Boost.Nowide provides a set of standard library functions that are UTF-8 aware and 
makes Unicode aware programming easier.

The library provides:

- Easy to use functions for converting UTF-8 to/from UTF-16
- A class to fixing \c argc, \c argc and \c env \c main parameters to use UTF-8
- UTF-8 aware functions
    - \c stdio.h functions:
        - \c fopen
        - \c freopen
        - \c remove
        - \c rename
    - \c stdlib.h functions
        - \c system
        - \c getenv
        - \c setenv
        - \c unsetenv
        - \c putenv
    - \c fstream
        - \c filebuf
        - \c fstream/ofstream/ifstream
    - \c iostream
        - \c cout
        - \c cerr
        - \c clog
        - \c cin 


\subsection main_wide Why Not Narrow and Wide? 

Why not to provide both Wide and Narrow implementations so the
developer can choose to use Wide characters on Unix-Like platforms

Several reasons:

- \c wchar_t is not really portable, it can be 2 bytes, 4 bytes or even 1 byte making Unicode aware programming harder
- Standard C and C++ library uses narrow strings for OS interactions.

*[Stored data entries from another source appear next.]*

Simulation summary

Formula; Symmetry; System; Theory; Remark; Result
YPd3Ga4; No. 123; -; SG4; -; density of states within about 0.4 eV of the Fermi level 0.478 states/eV per atom
LaPtSb; No. 186; neutral vacancy on the lanthanum sublattice (V_La), 24-atom cell; PBEsol; -; density of states within about 0.4 eV of the Fermi level 0.510 states/eV per atom
Mg4IrPtAl2; P-6m2; Ag substituting for Pt, 1 in 4; HSE06; -; density of states within about 0.4 eV of the Fermi level 0.340 states/eV per atom
Pt2Si; No. 157; -; HSE12; -; density of states within about 0.4 eV of the Fermi level 0.147 states/eV per atom
MgYO4; No. 8; -; PBEsol; doubtful: the average over energy may be far from the value at the Fermi level itself, and can even change the other way; density of states within about 0.4 eV of the Fermi level 0.654 states/eV per atom
NbIr2Rh; No. 123; tantalum on the niobium site (Ta_Nb), 25% Ta; optB88-vdW; doubtful: the k-mesh, or the interpolation on it, may be too coarse; density of states within about 0.4 eV of the Fermi level 0.492 states/eV per atom
Hf2CrN3; No. 71; neutral interstitial hydrogen atom (H_i), 30-atom cell; PBEsol; -; "density of states within about 0.4 eV of the Fermi level 0.319 states/eV per atom; spin polarisation near the Fermi level -13.05 %; net spin moment of the cell 11.4 μB; largest spin moment on one atom 2.228 μB"
La3IrPd2Sn3; P-62m; -; r2SCAN; -; density of states within about 0.4 eV of the Fermi level 0.427 states/eV per atom
Ru2NiB2; No. 127; neutral interstitial hydrogen atom (H_i), 40-atom cell; HSE06; -; density of states within about 0.4 eV of the Fermi level 0.412 states/eV per atom
SrTi4O8; R-3m; -; r2SCAN; -; density of states within about 0.4 eV of the Fermi level 0.587 states/eV per atom
NbW3CoNi3Ge4; Pm; -; LDA; -; density of states within about 0.4 eV of the Fermi level 0.560 states/eV per atom
Pt2PdSi4; No. 166; neutral interstitial nitrogen atom (N_i), 28-atom cell; r2SCAN; -; density of states within about 0.4 eV of the Fermi level 0.306 states/eV per atom
Sc2CuSe; No. 11; sulfur on the selenium site (S_Se), 1 in 8; BEEF-vdW; -; density of states within about 0.4 eV of the Fermi level 0.748 states/eV per atom
B11 TiAg; No. 129; tungsten on the silver site (W_Ag), 1 in 16; PBEsol; -; density of states within about 0.4 eV of the Fermi level 0.650 states/eV per atom
Ag2CuInS4; I-4; -; r2SCAN-L; -; density of states within about 0.4 eV of the Fermi level 0.660 states/eV per atom
Ru2CoPtAl4; Cmmm; neutral Pt-on-Ru antisite, 32-atom cell; r2SCAN+rVV10; -; "density of states within about 0.4 eV of the Fermi level 0.266 states/eV per atom; spin polarisation near the Fermi level 5.11 %; net spin moment of the cell 2.287 μB; largest spin moment on one atom 1.038 μB"
TiMo3Se7Te; P1; neutral O interstitial, 24-atom cell; rVV10; doubtful: the average over energy may be far from the value at the Fermi level itself, and can even change the other way; density of states within about 0.4 eV of the Fermi level 0.209 states/eV per atom
CaBSi; No. 187; carbon on the boron site (C_B), 12.5% C; HSE06; -; density of states within about 0.4 eV of the Fermi level 0.271 states/eV per atom
Ti2Mo2AlC3; No. 156; nitrogen on the carbon site (N_C) (site 6 of 6), 16.7% N; HSE06; -; density of states within about 0.4 eV of the Fermi level 0.344 states/eV per atom
TiCr2O6; No. 162; -; EV93; -; "density of states within about 0.4 eV of the Fermi level 0.445 states/eV per atom; spin polarisation near the Fermi level 100 %; largest spin moment on one atom 2.051 μB"
AgCuS6; No. 2; -; r2SCAN+D3(BJ); -; density of states within about 0.4 eV of the Fermi level 0.285 states/eV per atom
Ru2PtCuAl2; No. 123; -; HSE06; -; density of states within about 0.4 eV of the Fermi level 0.646 states/eV per atom
BaAg3In4; No. 123; aluminum on the indium site (Al_In), 6.25% Al; PBEsol; -; density of states within about 0.4 eV of the Fermi level 0.432 states/eV per atom
rocksalt PuSe; -; tungsten on the plutonium site (W_Pu), 1 in 16; LDA; -; "density of states within about 0.4 eV of the Fermi level 2.893 states/eV per atom; spin polarisation near the Fermi level 87.53 %; net spin moment of the cell 82.92 μB; largest spin moment on one atom 5.014 μB"
Sc6IrAg5; No. 71; -; r2SCAN+SOC; -; density of states within about 0.4 eV of the Fermi level 0.727 states/eV per atom
SrRh6Ge3Si; P-6m2; neutral Ge vacancy, 33-atom cell; PBEsol; -; density of states within about 0.4 eV of the Fermi level 0.538 states/eV per atom
NiAsS; P213; -; LDA; -; density of states within about 0.4 eV of the Fermi level 0.508 states/eV per atom
Ca2TiNi3As4; No. 21; -; HSEsol; doubtful: the average over energy may be far from the value at the Fermi level itself, and can even change the other way; density of states within about 0.4 eV of the Fermi level 0.331 states/eV per atom
NiCoAl5; No. 123; -; HSE06; -; density of states within about 0.4 eV of the Fermi level 0.207 states/eV per atom
Ti6Ni7; No. 166; neutral vacancy on the titanium sublattice (V_Ti) (15-fold site), 52-atom cell; HSE06; -; density of states within about 0.4 eV of the Fermi level 0.667 states/eV per atom
Hf3Rh2NiInAl2; No. 8; neutral vacancy on the hafnium sublattice (V_Hf) (site 2 of 2), 27-atom cell; PBEsol; -; density of states within about 0.4 eV of the Fermi level 0.587 states/eV per atom
A15 Mo3Ge; No. 223; -; PBEsol; -; density of states within about 0.4 eV of the Fermi level 0.508 states/eV per atom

Simulation summary

Calculations on VW$_3$Cr$_2$ (P4/mmm) with r²SCAN yield an absorption cross section per particle volume (C$_{abs}$/V) for a small sphere immersed in water, 400 to 700 nm of 9.1 μm²/μm³ and an absorption cross section per particle volume (C$_{abs}$/V) for a small sphere immersed in water, 700 to 1350 nm of 4.0 μm²/μm³.
Calculations on TlBaFe$_2$Cl$_8$ (C2/m) with r2SCAN+U+rVV10 yield a total DOS at the Fermi energy calculated with SOC of 0.71 per eV per atom.
Calculations on PaPdP$_2$ (I4/mmm) with r²SCAN yield a cell volume per atom of 17.6 Å³/atom.
Calculations on Rb4InGe3Br12 (Im-3m) with r2SCAN+rVV10 yield an absorptive part of the interband relative permittivity at 0.5 eV of 0.00, an absorptive part of the interband relative permittivity at 0.75 eV of 0.00, an absorptive part of the interband relative permittivity at 1 eV of 0.13, an absorptive part of the interband relative permittivity at 1.25 eV of 0.38, an absorptive part of the interband relative permittivity at 1.5 eV of 1.6 and an absorptive part of the interband relative permittivity at 2 eV of 1.6.
With r²SCAN, we obtain for YScCr$_2$Si$_2$C (Cm) a ⟨V$_{Bader}$⟩(Y) of 14.5 Å³, a ⟨V$_{Bader}$⟩(Sc) of 11.3 Å³, a ⟨V$_{Bader}$⟩(Cr) of 12.4 Å³, a ⟨V$_{Bader}$⟩(Si) of 22.1 Å³ and a ⟨V$_{Bader}$⟩(C) of 15.0 Å³.
With r²SCAN, we obtain for AgPd(IO$_3$)$_3$ (P-1) an elastic modulus c$_{24}$ of 4.7 GPa, an elastic modulus c$_{25}$ of -0.6 GPa, an elastic modulus c$_{26}$ of 1.3 GPa, an elastic modulus c$_{34}$ of -7.7 GPa, an elastic modulus c$_{35}$ of -3.1 GPa and an elastic modulus c$_{36}$ of -4.9 GPa.
Calculations on Ca$_2$Mg$_3$Ir$_2$ (C2/m) with r²SCAN yield a density of electronic states at ε$_F$ of 0.40 per eV per atom.
With r2SCAN+rVV10, we obtain for BaAgBiTe$_3$ (P2$_1$/m) a conduction-band density-of-states effective mass of 0.69 mₑ, a conduction-band effective DOS at room temperature of 1.5e+19 cm^-3, an energy offset of the second conduction band from the first of 0.26 eV, a hole effective mass of 0.93 mₑ, an effective hole mass for density of states calculations of 2.6 mₑ and an effective valence band density of states (300 K) of 1e+20 cm^-3.
Calculations on YMg$_2$Au$_4$Zn (R-3m) with r²SCAN yield a G-modulus of 25.2 GPa, an elastic modulus of 69.4 GPa, a Poisson coefficient of 0.37, a density of 10.9 g/cm³, a B of 91.0 GPa and a universal elastic anisotropy index of 2.2.
With r2SCAN+rVV10, we obtain for Rb2PtS2 (Immm) a rate of change of the band gap with pressure of 14.5 meV/GPa, a calculated dE_g/d ln V of -0.56 eV, a calculated slope of the minimum direct gap vs. ln(V/V$_0$) of -1.23 eV and a B of 38.9 GPa.
Calculations on NaRe$_2$O$_2$Cl$_6$ (Immm) with r2SCAN+rVV10 yield an absorptive part of the interband relative permittivity at 0.5 eV of 0.10, an absorptive part of the interband relative permittivity at 0.75 eV of 1.6, an absorptive part of the interband relative permittivity at 1 eV of 1.9, an absorptive part of the interband relative permittivity at 1.25 eV of 0.11, an absorptive part of the interband relative permittivity at 1.5 eV of 0.07 and an absorptive part of the interband relative permittivity at 2 eV of 0.20.
With r²SCAN, we obtain for NbNiIn (I4mm) an absorption cross section per particle volume (C$_{abs}$/V) for a small sphere immersed in water, 400 to 700 nm of 10 μm²/μm³ and an absorption cross section per particle volume (C$_{abs}$/V) for a small sphere immersed in water, 700 to 1350 nm of 5.1 μm²/μm³.
Calculations on LaNi$_2$Ir (R3m) with r²SCAN yield a minimum Ni–Ir interatomic distance of 2.45 Å, a closest Ni–Ni contact distance of 2.47 Å and a minimum La–Ni interatomic distance of 2.65 Å.
With r2SCAN+rVV10, we obtain for Ba$_6$Pt$_2$P (C2/m) a total DOS at the Fermi energy calculated with SOC of 0.45 per eV per atom.
With r²SCAN, we obtain for Hf$_3$NbRu$_2$ (P4/mmm) a cell volume per atom of 17.9 Å³/atom.
With r2SCAN shifted to the HSE06 gap, we obtain for ZnAsF$_5$ (C2/c) a b-axis refractive index at 589 nm of 1.54, a RI at 589 nm (vibration direction 33° from a) of 1.60 and a n at 589 nm along the indicatrix axis 46° from the crystallographic c axis of 1.66.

This library follows this general rule. There is
  no such thing as <code>fopen(wchar_t const *,wchar_t const *)</code> in the standard library, so it is better
  to stick to the standards rather than re-implement Wide API in "Microsoft Windows Style"


\subsection main_reading Further Reading

- <a href="http://www.utf8everywhere.org/">www.utf8everywhere.org</a>
- <a href="http://alfps.wordpress.com/2011/11/22/unicode-part-1-windows-console-io-approaches/">Windows console i/o approaches</a>

\section using Using The Library
\subsection using_standard Standard Features

The library is mostly header only library, only console I/O requires separate compilation under Windows.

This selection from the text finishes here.